The Surprising Power of a "Useless" Liberal Arts Education

by George Anders

Pub Date: Aug. 8th, 2017
ISBN: 978-0-316-54880-9
Publisher: Little, Brown

An argument for the usefulness of a major in liberal arts.

Forbes contributor Anders (The Rare Find: How Great Talent Stands Out, 2011, etc.) offers encouraging advice for students worried about choosing a college, a major, or finding a job after graduation. In a “rapidly evolving high-tech future,” he writes, there will be “thousands of openings a week” for graduates who majored in subjects such as philosophy, anthropology, or English. These humanities and social science majors are the people businesses want to hire, Anders maintains, for their intellectual curiosity, creativity, empathy, critical thinking skills, and ability to write.

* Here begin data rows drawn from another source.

Surrogate-model predictions

1. Ni(111)/B-terminated CuAl2-structured W2B(001) interface: ML-estimated r2SCAN+rVV10 (remark: this method has passed no lab check, and failed one on pairs that react) separation work 4.66 J/m^2
2. Ag(111)/valentinite-structured Sb2O3(100) interface: ML-estimated r2SCAN+rVV10 (remark: this method failed a lab check: a work of adhesion's change between two substrates) separation work 0.34 J/m^2
3. cubic V3Ge(100) covered by B2 PrCd(111): ML-estimated r2SCAN+rVV10 ideal work of separation (W_sep) 2.72 J/m^2
4. orthorhombic Sr2Sn(101) covered by fcc Cu(110): ML-estimated r2SCAN+rVV10 (remark: this method failed a lab check: work of separation) ideal work of separation (W_sep) 1.88 J/m^2
5. In(101)/Ta-terminated CuAl2-structured Ta2B(001) interface: ML-estimated r2SCAN+rVV10 (remark: this method has passed no lab check, and failed one on pairs that react) separation work 2.6 J/m^2
6. cubic SrF2(110) covered by t-HfO2(100): ML-estimated r2SCAN+rVV10 ideal work of separation (W_sep) 1.17 J/m^2
7. tetragonal Nb4N5(100) covered by Fe2P-type Pd2Si(10-10): ML-estimated r2SCAN+rVV10 ideal work of separation (W_sep) 2.19 J/m^2
8. P4/mmm NbRu(101) on Pm-3m SrHg(110): ML-estimated r2SCAN+rVV10 ideal work of separation (W_sep) 2.2 J/m^2
9. hexagonal TaB2(10-11) covered by orthorhombic Ta5B6(111): ML-estimated r2SCAN+rVV10 ideal work of separation (W_sep) 3.62 J/m^2
10. monoclinic Pt3Si(10-1) covered by rhombohedral Bi(01-12): ML-estimated r2SCAN+rVV10 ideal work of separation (W_sep) 1.78 J/m^2
11. rhombohedral B6P(10-11) covered by CrVO4-type InVO4(001): ML-estimated r2SCAN+rVV10 ideal work of separation (W_sep) 3.1 J/m^2
12. orthorhombic KAs(010) covered by hexagonal Hf(10-11): ML-estimated r2SCAN+rVV10 (remark: this method failed a lab check: work of separation) ideal work of separation (W_sep) 1.56 J/m^2
13. cubic LiCl(100) covered by cubic Laves phase MgCu2(100): ML-estimated r2SCAN+rVV10 (remark: this method failed a lab check: work of separation) ideal work of separation (W_sep) 0.46 J/m^2
14. fcc Cu(111) covered by cubic MgPd(110): ML-estimated r2SCAN+rVV10 ideal work of separation (W_sep) 2.89 J/m^2
15. monoclinic V2Se9(110) covered by hexagonal PdTe(10-10): ML-estimated r2SCAN+rVV10 (remark: this method failed a lab check: work of separation) ideal work of separation (W_sep) 0.4 J/m^2
16. Cu3Au-type HfIr3(111) covered by hexagonal Ru(10-11): ML-estimated r2SCAN+rVV10 ideal work of separation (W_sep) 5.85 J/m^2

Surrogate-model predictions

formula	symmetry	system	theory	binding energy of the complex (E_F at the CBM, energy cost of separating the pair) [eV]
monoclinic hafnia	P21/c	Re replacing Hf next to interstitial Cu (Re_Hf–Cu_i)	surrogate DFT-HSE06	0.6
None of the values below was calculated or measured; each is a machine-learned estimate of what the named method would yield. Some random noise has been added.

Property: work of separation (relaxed, with the impurity staying on whichever surface gives the lower energy); system: the Pb (111)/B-terminated aluminium diboride-structured ZrB2 (0001) interface with boron at a coverage of 1.43 ML (remark: this method has passed no lab check, and failed one on pairs that react); estimated r²SCAN+rVV10 value: 1.2 J/m^2.
Here the interfacial work of separation for the Al3Sc (111)/B-terminated aluminium diboride-structured VB2 (0001) boundary decorated with fluorine at 6.1 atoms per nm² (remark: not checked against measurements) is given by estimated r2SCAN as 2.2 J/m^2.
Our estimated HSE06 estimate of the association energy for neutral pair from neutral constituents (energy cost of separating the pair) for Pt on Si's site next to interstitial Cu in 4H-SiC (P63mc) is 3.2 eV.
Based on estimated HSE06, the E_bind (neutral pair from neutral constituents, energy released on pairing) for the palladium–vacancy complex (Pd(i)–Vac(B)) in hexagonal boron nitride is estimated at 7.1 eV.
As for Mg on Si's site next to Ru on Si's site in 4H-SiC (P63mc), the association energy for neutral pair from neutral constituents (positive means attraction) with estimated HSE06 comes out at 0.65 eV.
If you need the relaxed adhesion energy (work per area to split the interface, minimized over which surface keeps the impurity) for In (101) on HfO2 (100) (polar orthorhombic hafnia type) with aluminum at an areal density of 13.2 nm^-2 trapped beneath the film (remark: not checked against measurements), estimated r2SCAN gives 0.93 J/m^2.
Next is a dopant-vacancy complex of composition Ga2SV in diamond-cubic germanium, where estimated HSE06 puts the total association energy (energy released when the vacancy and all dopants come together, all species neutral) at 4.5 eV.
Going by estimated r2SCAN, the best-site segregation energy for one indium atom in place of a host Si atom at the interface that Si (001) forms with a-Mg0.8Al0.2O1.1 (remark: an idealized interface; a learned potential made the glass) should be -0.13 eV.
Within estimated HSE06, the association energy (positive = bound) for neutral defects for a Mg substitutional on Al next to B at an interstitial site (Mg_Al–B_i) in θ-Al2O3 (C2/m) comes to about 6.38 eV.
Question: For Sn (100)/CuAl2-structured Mo2B (101) with 1.1e15 atoms/cm² of boron between film and substrate (remark: not checked against measurements), what is the relaxed separation energy per unit area in estimated r2SCAN? Answer: 1.1 J/m^2.
Density functional theory with estimated r2SCAN puts the segregation energy per atom (most stable interface position minus a position inside the semiconductor) for zinc at a site normally held by Ge at the interface of PtGe2 (CaCl2 type) on Ge (111) (remark: an idealized interface) at -0.7 eV.
Applied to the defect in Si (silicon) made by adding nitrogen at an interstitial site to the Te4V cluster, estimated HSE06 gives the interstitial detachment energy (cost of moving the added interstitial far from the cluster, all species neutral) as 1.0 eV.
[estimated r2SCAN] The interfacial segregation energy for one fluorine atom in an interstitial position at the interface of Si (001) with an overlayer of a-Zr0.7La0.3O1.85 (remark: an idealized interface; a learned potential made the glass) is about -1.8 eV.
For Cr (110) on N-terminated antiperovskite-structured Ti3AlN (001) with nitrogen at an areal density of 5.9 nm^-2 between them (remark: this method has passed no lab check, and failed one on pairs that react), the estimated r²SCAN+rVV10 relaxed interfacial work of separation is 2.1 J/m^2.
Within the estimated r²SCAN+rVV10 approximation, the impurity-modified work of separation for bixbyite-structured Y2O3 (110) covered first with an amount of hydrogen equivalent to 3/4 ML and then with Ga (010) (remark: this method failed a lab check: a work of adhesion's change between two substrates) takes the value 0.9 J/m^2.
Estimated r2SCAN puts the minimum segregation energy (interface minus semiconductor interior, at the most favourable site) for beryllium at a site normally held by Ge at the plane of contact between ZrSi2 and Ge (111) (remark: an idealized interface) at -1.0 eV.
As for antimony on a host lattice site in the interfacial region of ZrAs/Si (111) (remark: an idealized interface), the segregation energy with estimated r2SCAN comes out at -0.68 eV.
In the case of a titanium–hydrogen defect pair (Ti_i–H_Si) in elemental silicon (Si), the binding energy (positive if they attract) (between neutral defects) from estimated HSE06 is 2.7 eV.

These are the qualities, argues the author persuasively, that are hallmarks of the liberal arts. Like most self-help books, this one is rolled out in short, pithy chapters filled with jaunty anecdotes about successful job hunters who managed to apply their education to a “new category of jobs” that require new abilities: “to read the room—and to get different people on the same page”; to handle ambiguity and use ingenuity to solve problems; and to “inform, entertain or inspire.” Anders unpacks the idea of critical thinking, central to the liberal arts, by highlighting the various skills that critical thinking entails: interpreting controversial topics, for example, filtering and distilling information, and being comfortable with “non-linear thinking.” The jobs that the author sees arising all connect to technology: market research, which depends on online surveys; recruiting and career coaching, which use giant databases to find candidates; fundraising, which depends on technology “to go prospecting for donations” and mount online campaigns; digital designers; and project managers. Anders acknowledges that these technology jobs may require learning new skills, but he believes that liberal arts majors have “the enthusiasm and temperament to prevail in uncharted domains.” Campus career centers, he cautions, may not have caught up with the multiplicity of new opportunities, but many, he has found, have begun “career-friendly initiatives.” Anders ends with a step-by-step protocol for getting jobs that can lead to a satisfying career.

Useful guidance for newly minted job hunters.